An Inertial Navigation System has several advantages over other navigational systems.
It does not require any external information, so it can provide navigational information when no NAVAID signals are being received.
It provides both POSITION and ATTITUDE information. Given accurate data, an INS can give precise bearing and range to Way Points and Destinations.
An inertial platform continually measures the accelerations of the aircraft in the North/South and the East/West axes. The INS calculates velocities from the measured accelerations. Track and Groundspeed can be obtained from these velocities. Distance travelled by the aircraft in the North/South and East/West axes is calculated from the velocities. If an accurate position is inserted into the INS before the aircraft taxis, then a continuous readout of position can be obtained.
An INS is a completely self-contained system and independent of ground based navigation aids. Once it has been supplied with initial, correct, position information, it is capable of providing an accurate display of position, attitude, and heading. It can calculate the track and distance between two points, display cross error, provide ETAs, ground speed and wind information. It can also provide guidance and steering information for the pilot instruments.
The system consists of the inertial platform, interior accelerometers and a computer. The platform, which senses the movement of the aircraft over the ground, contains two gyroscopes. These maintain their orientation in space while the accelerometers sense all direction changes and rate of movement.
The information from the accelerometers and gyroscopes is sent to the computer, which corrects the track to allow for such factors as the rotation of the earth, the drift of the aircraft, speed, and rate of turn. The aircraft's attitude instruments may also be linked to the inertial platform.
The accuracy of the INS is dependent on the accuracy of the initial position information programmed into the system. Therefore, system alignment before flight is very important. Accuracy is very high initially following alignment, and decays with time at the rate of about 1-2 NM per hour. Position updates can be accomplished in flight using ground-based references with manual input or by automatic update using multiple DME or GPS inputs.

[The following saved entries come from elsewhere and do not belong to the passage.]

Calculations on a neutral O vacancy in Ba5Pt2O9 [P321] (site 6g at 0.18 0.49 0.47, O-rich) with r²SCAN yield an E$_f$ of 2.56 eV.
Calculations on a neutral O vacancy in ferroelectric LiTaO3 [R3c] (O-rich) with r²SCAN yield an E$_f$ of 6.94 eV.
Calculations on a neutral S monovacancy in tetradymite Bi$_2$Te$_2$S (S-rich chemical potentials) with r2SCAN+rVV10 yield an E$_f$ of 2.22 eV.
Calculations on a neutral O vacancy in LiSr3IrO6 [C2/c] (site 8f at 0.13 0.41 0.91, O-rich) with r²SCAN yield an E$_f$ of 3.79 eV.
compound  space group  case  functional  result
Mn2PbCl6  P-31m  +2% axial strain in the [0001] direction  PET-OMat-S (machine-learned potential)  mean atomic volume 26 Å3/atom
CuAgF6  P312  applied [1-100]–[0001] shear of +1.2%  GGA-PBEsol  computed E_g 0.0 eV
Pt5CoFe  R3m  +1.5% axial strain in the [0001] direction  GGA-PBEsol  average transverse strain -0.376 %
BeTl2TiTe4  Fmm2  -  GGA-PBEsol  ΔH_f -0.3 eV/atom
C13H12N2O2  P-1  biaxially strained by +2.4% in the (001) plane  DFT-LDA  directionally averaged hole effective mass (harmonic mean) 5.504 m₀
Al4AgNi2  R3m  -  r2SCAN meta-GGA  mean atomic volume 14 Å3/atom
SrMgAl4  P6/mmm  -  vdW-DF-cx  mean atomic volume 22 Å3/atom
MgTe (magnesium telluride)  P42/mnm  under uniaxial strain of +1% in the [100] direction, other dimensions fixed  TASK  median photon energy of the optical transitions 7.201 eV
| formula | theory | ideal work of separation [J m-2] | shortest interfacial contact distance [Å] | potential step due to the interface dipole [eV] |
|---|---|---|---|---|
| ZnTe(110) on a TiPtGe(110) substrate | r²SCAN+rVV10 | 2.03 | 2.43 | -0.275 |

According to r²SCAN, LaRhAg (Cmcm) has a plasma frequency of 3.43 eV, a rms Fermi velocity of 4.45 ×10⁵ m/s, a resistivity times mean free path of 20.2 ×10⁻¹⁶ Ω m², a lowest plasma frequency of 2.69 eV, a highest plasma frequency of 4.24 eV and a resistivity times mean free path along best axis of 14.8 ×10⁻¹⁶ Ω m².
At the r2SCAN shifted to the HSE06 gap level, MgCa<sub>2</sub>TeO<sub>6</sub> (C2/m) shows a refractive index at long wavelengths of 1.83, an electronic permittivity of 3.34, a refractive index at 589 nm of 1.85, a birefringence at long wavelengths of 0.019, a birefringence at 589 nm of 0.020 and a Abbe number of 50.
At the r²SCAN level, ScCu<sub>6</sub>O<sub>8</sub> (Fm-3m) shows a colour CIELAB (L*) of 52, a colour CIELAB (a*) of -3, a colour CIELAB (b*) of -2 and a colour CIELAB (C*) of 4.
At the r²SCAN level, RuZr<sub>5</sub>Sb<sub>3</sub> (P6<sub>3</sub>/mcm) shows an electrons per atom (filled shells, Zr 4d) of 3.2, a band centre from the Fermi level (filled shells, Zr 4d) of -2.21 eV, an electrons per atom (filled shells, Ru 4d) of 7.3, a band centre from the Fermi level (filled shells, Ru 4d) of -2.48 eV, an electrons per atom (filled shells, Sb 5s) of 1.5 and a band centre from the Fermi level (filled shells, Sb 5s) of -10.33 eV.
According to r2SCAN shifted to the HSE06 gap, CaNb(BO3)2 (R-3) has a refractive index at 589 nm (across c) of 2.20 and a refractive index at 589 nm (along c) of 1.85.
According to HSE06, Zn<sub>2</sub>MgTeO<sub>6</sub> (C2/c) has a calculated band gap of 3.6 eV.
According to r²SCAN, AuCuTa<sub>2</sub> (P4mm) has a resistivity times mean free path along worst axis of 15.7 ×10⁻¹⁶ Ω m².
At the r²SCAN level, uranium dodecaboride (Fm-3m) shows a net moment of 0.0 μB per atom.
At the r2SCAN+rVV10 level, PuPa<sub>2</sub>Tl<sub>3</sub>Te<sub>6</sub> (C2/m) shows a band centre from the valence band top (filled shells, Te 5p) of -3.23 eV.
At the r²SCAN level, SnGaPd<sub>4</sub>Mn<sub>2</sub> (R-3m) shows a calculated band gap of 0.0 eV.
According to r2SCAN+U, CoMgTeO<sub>6</sub> (P312) has a distance to the next valence band of its spin of 0.09 eV.
At the r2SCAN+rVV10 level, Ca<sub>2</sub>CN<sub>2</sub>I<sub>2</sub> (C2/m) shows an electron mass (at 2° from the normal to the bc plane) of 0.54 m_e, an electron mass (along b) of 2.2 m_e and an electron mass (at 2° from c) of 2.8 m_e.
Simulation summary

1. (210)-oriented MoNiB2 surface [Pnma, orthorhombic]: RPBE adsorption energy of whole N2 in RPBE -0.40 eV
2. BiScO4 [Cmmm]: r²SCAN electronic permittivity by r2SCAN 5.39
3. (10-11)-oriented As4S3 surface [R-3m, rhombohedral]: r2SCAN+rVV10 (remark: perhaps lowered by a distortion) surface energy 0.5 J/m²
4. ScTi2N3 [P-3m1]: GGA-PBEsol calculated band gap 0.0 eV
5. Sr2La2O5 [Cmce, orthorhombic]: HSE calculated least direct gap 4.95 eV, density 6.20 g/cm³, energy above competing phases 84 meV/atom
6. Li4Sr3Si2N6 [C2/m, monoclinic]: r2SCAN+rVV10, without spin-orbit coupling, averaged at 300 K, over all directions mean hole mass 0.91 mₑ
7. Ba2Sn3Sb6 [Pnma]: r2SCAN+rVV10 net magnetic moment 0.0 μB per atom
8. Ag4CdGe2S7 [Cc]: DD-RSH-CAM with spin-orbit coupling calculated excess of the least direct gap over the band gap by DD-RSH-CAM 0.08 eV
9. β-Bi2Ti4O11, start: r²SCAN: GW (G₀W₀@r2SCAN) calculated band gap 3.8 eV [observed: Bi2Ti4O11 (monoclinic, C2/c): optical gap = 3.24 eV (powder, UV-Vis diffuse reflectance)]
10. RbCu4S3 [P4/mmm, tetragonal]: r²SCAN bulk modulus 51 GPa
11. (110)-oriented Nb2OsB2 surface [P4/mnc, tetragonal]: r²SCAN surface energy 3.1 J/m²
12. Y10C3Sb4 [I4/mmm, tetragonal]: r²SCAN shear modulus 48 GPa, Young's modulus 120 GPa
13. Sc6Te3Se2 [C2/m, monoclinic]: r²SCAN elongation of the equilibrium shape 1.01, flatness of the equilibrium shape 1.008, share of the equilibrium shape on its main form of face 65 %, mean surface energy of the equilibrium shape 0.48 J/m², formation energy of a 5 nm particle -1.184 eV per atom, sphericity of the equilibrium shape 0.81
14. Ba3Sr4O7 [R-3m, rhombohedral]: r²SCAN density 5.50 g/cm³, energy above competing phases 22 meV/atom, cohesive energy 5.23 eV/atom
15. Sr2YTaO6 [P21/c]: r²SCAN density 6.38 g/cm³, energy above competing phases -45 meV/atom, cohesive energy 6.74 eV/atom
16. Sc3GaC [Pm-3m, cubic]: r²SCAN surface energy of the lowest termination of the easiest face 1.37 J/m², work function of the lowest termination of the easiest face 3.24 eV
17. Sr2CuTeO6 [I4/m]: r2SCAN+U+rVV10 density 6.18 g/cm³, energy above competing phases -26 meV/atom
18. Ba16Co15RhO48 [P-1, triclinic]: r2SCAN+U (remark: the magnetic order is undecided) largest atomic moment 0.94 μB, magnetisation 0.02 T, lead of parallel spins over the best other order -2 meV per magnetic atom
19. ZrRh7 [Fm-3m]: r²SCAN net magnetic moment 0.0 μB per atom
20. (001)-oriented Ta3Te2 surface [I4/mmm, tetragonal]: r2SCAN+D4 surface energy 0.2 J/m²
21. (10-1)-oriented Pd13B2 surface [P-1, triclinic]: RPBE surface energy 1.2 J/m²
22. Ba2CeMnO5 [Imma], ion: O, by: vacancy, directions: 1: r2SCAN+U (on a learned potential's structures, which DFT didn't relax again where its forces were small, with any size correction from that potential's own relaxations) (remark: here with no correction for the supercell's size) migration barrier for O by vacancies along the easiest path 0.80 eV
23. ordered CuIn0.5Ga0.5S2 [I-4, tetragonal]: DD-r2SCANH with spin-orbit coupling calculated band gap 1.7 eV
24. (211)-oriented famatinite In0.25Ga0.75As surface: r²SCAN surface energy 0.8 J/m²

By using three ring laser gyros (RLG*) and three accelerometers placed at right angles, it is possible to interpret all movement of the aircraft in space. This type of system has no moving parts and makes it ideal for "strapdown" inertial systems. A strapdown INS is one that is "hard mounted" to the aircraft. There is no need for a stabilised platform such as that utilised in a conventional INS.
*RLG: The ring laser gyro is a triangle shaped device with a silicone body and a gas filled cavity. A cathode and two anodes are used to excite the gas and produce two laser beams travelling in opposite directions. Reflectors in each corner are used to reflect the lasers around the unit's body. If the two laser beams travel the same distance, there will be no change in their frequency. However, if the unit is moved (accelerated), one light beam will travel a greater distance to the detector than the other beam. The beam travelling the greater distance will have a lower frequency than the beam travelling the shorter distance. The detector analyses these frequency changes and sends the information to the computer, which then translates the data into movement in space.